Starbucks Chief Exits Square’s Board; Coffee Giant Tests Digital Gratuity Feature (Oct. 31, 2013)
Starbucks, arguably the largest mobile payments operator in the world with its wildly popular closed-loop mobile app, grabbed attention late Wednesday with news that Starbucks CEO Howard Schultz has resigned from Square Inc.’s board after 15 months. Schultz intended to serve for just one year on Square’s board, a Starbucks spokesperson tells Paybefore. David Viniar, most recently CFO of Goldman Sachs Group Inc., will take his place, Square said.
Schultz made waves when he announced he was joining Square’s board in August 2012, as Starbucks poured $25 million into Square, forging a new partnership calling for Square to begin processing all credit and debit transactions at Starbucks’ 7,000 U.S. stores. Starbucks began accepting Square at the POS in November last year, enabling customers to pay with a mobile device using a credit or debit card. Square setup kits this year appeared sporadically at Starbucks checkout counters nationwide.
But Starbucks’ closed-loop mobile app remains its digital juggernaut. The mobile app accounts for 11 percent of all U.S. and Canada sales, company execs said Oct. 30 during a conference call to discuss quarterly earnings with net revenue up 13 percent to $3.8 billion from the same quarter a year ago. “Perhaps no single competency is enabling us to elevate and amplify the Starbucks brand [more than our global leadership position in] mobile, digital and loyalty,” Schultz said.
Next up: Starbucks is testing a new feature enabling mobile app users to add a gratuity to digital purchases, a Starbucks spokeswoman confirms. The feature would enable baristas who pool their daily tips to recapture those funds when customers stop paying with cash, observers say. “We’re excited about [the digital gratuity feature], but we’re still tweaking it,” the spokesperson added without disclosing a rollout date.
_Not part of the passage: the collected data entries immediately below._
Sn 0.074 -7.882 13.829
Sn 0.075 -4.003 13.804
Sn -0.007 -11.773 13.853
Ca -2.501 -5.896 13.868
Ca 3.312 -5.822 13.938
O 0.243 -9.836 14.453
O 1.906 -7.489 14.636
O -3.84 -7.571 14.731
O 1.772 -12.226 14.891
O 4.556 -7.4 15.28
O -1.159 -7.301 15.354
O -1.04 -12.182 15.627
O -2.504 -9.882 15.923
O 3.108 -9.883 15.916
Ca 0.31 -14.105 15.96
Sn -2.736 -7.893 16.49
Sn 2.823 -7.917 16.479
Sn -2.781 -11.843 16.612
Sn 2.841 -11.809 16.591
Ca -0.322 -10.005 16.712
O 1.194 -11.341 17.674
O -1.713 -11.371 18.319
O -0.143 -13.782 18.566

Ca in place of one O atom (Ca17O47Sn16, charge +2), loosely relaxed in r2SCAN:
80
Lattice="0 0 11.0263 -5.6838 -7.8943 5.5131 5.6838 -7.8943 5.5131" pbc="T T T"
Sn -0.021 -3.924 2.757
O 0.188 -1.983 3.351
O 1.764 -4.32 3.799
O -1.118 -4.415 4.482
Ca 0.829 -5.919 5.039
Ca -0.352 -2.064 5.585
O 2.834 -5.921 5.995
Ca -1.332 -5.914 6.197
O -4.653 -8.379 6.62
O 1.119 -8.226 6.569
O 1.127 -3.613 6.574
O 3.958 -8.358 7.185
O -1.793 -7.994 7.199
O -1.78 -3.833 7.208
O -0.018 -5.919 7.861
Ca 2.499 -9.864 8.195
Ca -3.179 -9.786 8.195
Sn 0.013 -7.904 8.317
Sn 5.619 -7.904 8.298
Ca 3.079 -5.92 8.341
Sn 0.013 -3.932 8.322
O 0.168 -9.854 8.81
Ca -2.566 -5.918 8.758
O 0.179 -1.981 8.819
O 1.647 -12.246 9.222
O -4.04 -7.509 9.385
O 1.701 -7.507 9.388
O 1.699 -4.339 9.392
O -1.145 -12.233 9.887
O 4.486 -7.469 9.936
O -1.168 -7.475 9.981
O -1.166 -4.365 9.985
O -2.624 -9.844 10.443
O 3.009 -9.893 10.463
Ca 0.096 -13.822 10.952
Sn -2.792 -11.779 11.02
Sn 2.595 -11.793 10.954
Sn 2.821 -7.901 11.047
Ca 0.309 -5.922 10.997
Sn 2.821 -3.945 11.047
Ca -0.338 -9.786 11.082
Sn -2.897 -7.922 11.065
Ca -0.34 -2.048 11.088
O -3.098 -5.92 11.522
O 2.622 -5.922 11.611
O 1.025 -11.334 12.142
O -4.583 -8.393 12.095
O 1.107 -8.301 12.118
O 1.113 -3.531 12.122
O -1.728 -11.381 12.7
O 3.963 -8.441 12.657
O -1.753 -8.283 12.735
O -1.748 -3.556 12.732
O -0.22 -13.814 13.237
O -0.185 -5.92 13.288
Ca -3.185 -9.88 13.697
Ca 2.502 -9.947 13.705
Sn 5.626 -7.911 13.715
Sn -0.065 -11.829 13.812
Sn -0.025 -7.915 13.782
Ca -2.554 -5.914 13.796
Ca 3.172 -5.924 13.829
O 0.183 -9.853 14.381
O -4.046 -7.462 14.757
O 1.757 -7.52 14.826
O 1.643 -12.224 14.898
O -1.198 -12.27 15.448
O 4.531 -7.503 15.398
O -1.132 -7.418 15.509
O -2.668 -9.851 15.964
O 3.058 -9.89 15.954
Ca 0.245 -13.816 16.419
Sn -3.074 -7.958 16.459
Sn 2.887 -7.957 16.534
Sn 2.787 -11.812 16.578
Ca -0.347 -9.786 16.611
O 1.099 -11.343 17.604
O -1.72 -11.291 18.167
O -0.28 -13.815 18.659
Sn -0.059 -11.824 19.226

Ca in place of one O atom (Ca17O47Sn16, charge +4), loosely relaxed in r2SCAN:
80
Lattice="0 0 11.0263 -5.6838 -7.8943 5.5131 5.6838 -7.8943 5.5131" pbc="T T T"
O 0.267 -1.959 3.273
O 1.628 -4.393 3.861
O -1.191 -4.435 4.399
Ca 0.292 -5.92 5.457
Sn 2.796 -3.961 5.479
Ca -0.229 -1.917 5.543
O 2.653 -5.92 6.063
O -4.52 -7.948 6.505
O 1.115 -8.321 6.589
O 1.116 -3.516 6.59
O 4.016 -8.315 7.101
O -1.826 -8.068 7.158
O -1.825 -3.768 7.158
Ca -3.744 -5.922 7.403
O -0.216 -5.919 7.816
Ca 2.517 -9.779 8.097
Ca -3.094 -9.852 8.207
Sn 0.019 -7.919 8.258
Sn 5.618 -7.928 8.287
Ca 3.123 -5.919 8.335
Sn 0.019 -3.918 8.258
O 0.218 -9.888 8.802
O 0.219 -1.949 8.804
Ca -2.05 -5.92 9.193
O 1.724 -7.481 9.341
O -3.929 -7.425 9.291
O 1.723 -4.358 9.342
O 1.659 -12.359 9.388
O -1.254 -12.234 9.814
O 4.562 -7.437 9.933
O -1.019 -7.642 10.056
O -1.019 -4.197 10.056
O 3.134 -9.781 10.318
O -2.672 -9.887 10.466
Ca 0.003 -13.812 10.767
Sn 2.854 -11.636 10.854
Sn 2.862 -7.87 11.017
Ca 0.429 -5.919 10.969
Ca -0.32 -9.883 11.074
Sn -2.84 -7.967 11.067
Ca -0.32 -1.957 11.075
O -2.918 -5.919 11.436
O 2.646 -5.919 11.613
O 1.164 -11.794 12.014
O 1.205 -8.415 12.125
O -4.535 -8.274 12.103
O 1.205 -3.426 12.126
O -1.665 -11.419 12.61
O 4.039 -8.432 12.6
O -1.72 -8.344 12.735
O -1.72 -3.498 12.735
O -0.219 -13.815 13.202
O -0.2 -5.92 13.164
Ca -3.166 -9.959 13.61
Ca 2.59 -9.876 13.722
Sn 0.005 -7.891 13.743
Sn 5.66 -7.89 13.737
Sn 0.006 -3.949 13.744
Sn -0.064 -11.807 13.799
Ca -2.528 -5.919 13.775
Ca 3.084 -5.92 13.87
O 0.267 -9.882 14.297
O 1.755 -12.311 14.803
O 1.631 -7.452 14.884
O -4.026 -7.366 14.905
O 4.43 -7.498 15.329
O -1.124 -12.296 15.442
O -1.19 -7.408 15.426
O -2.551 -9.952 15.832
O 3.014 -9.847 15.98
Sn -2.831 -8.096 16.367
Ca 0.335 -13.813 16.456
Sn -2.821 -11.864 16.53
Sn 2.797 -7.879 16.507
Sn 2.843 -11.766 16.58
Ca -0.229 -9.921 16.566
O 1.147 -11.459 17.614
O -1.645 -11.299 18.111
O -0.235 -13.814 18.717
Sn -0.025 -11.842 19.248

The fact that Starbucks still hasn’t implemented a digital gratuity tool as its mobile app’s share of transactions rises may point to the difficulty of implementing such a feature, including accurately routing and tracking tips to the right store and personnel, James Wester, IDC Financial Insight research director, tells Paybefore. “The issues are nothing that can’t be solved, but it’s certainly not as simple as dropping change in a jar,” he notes.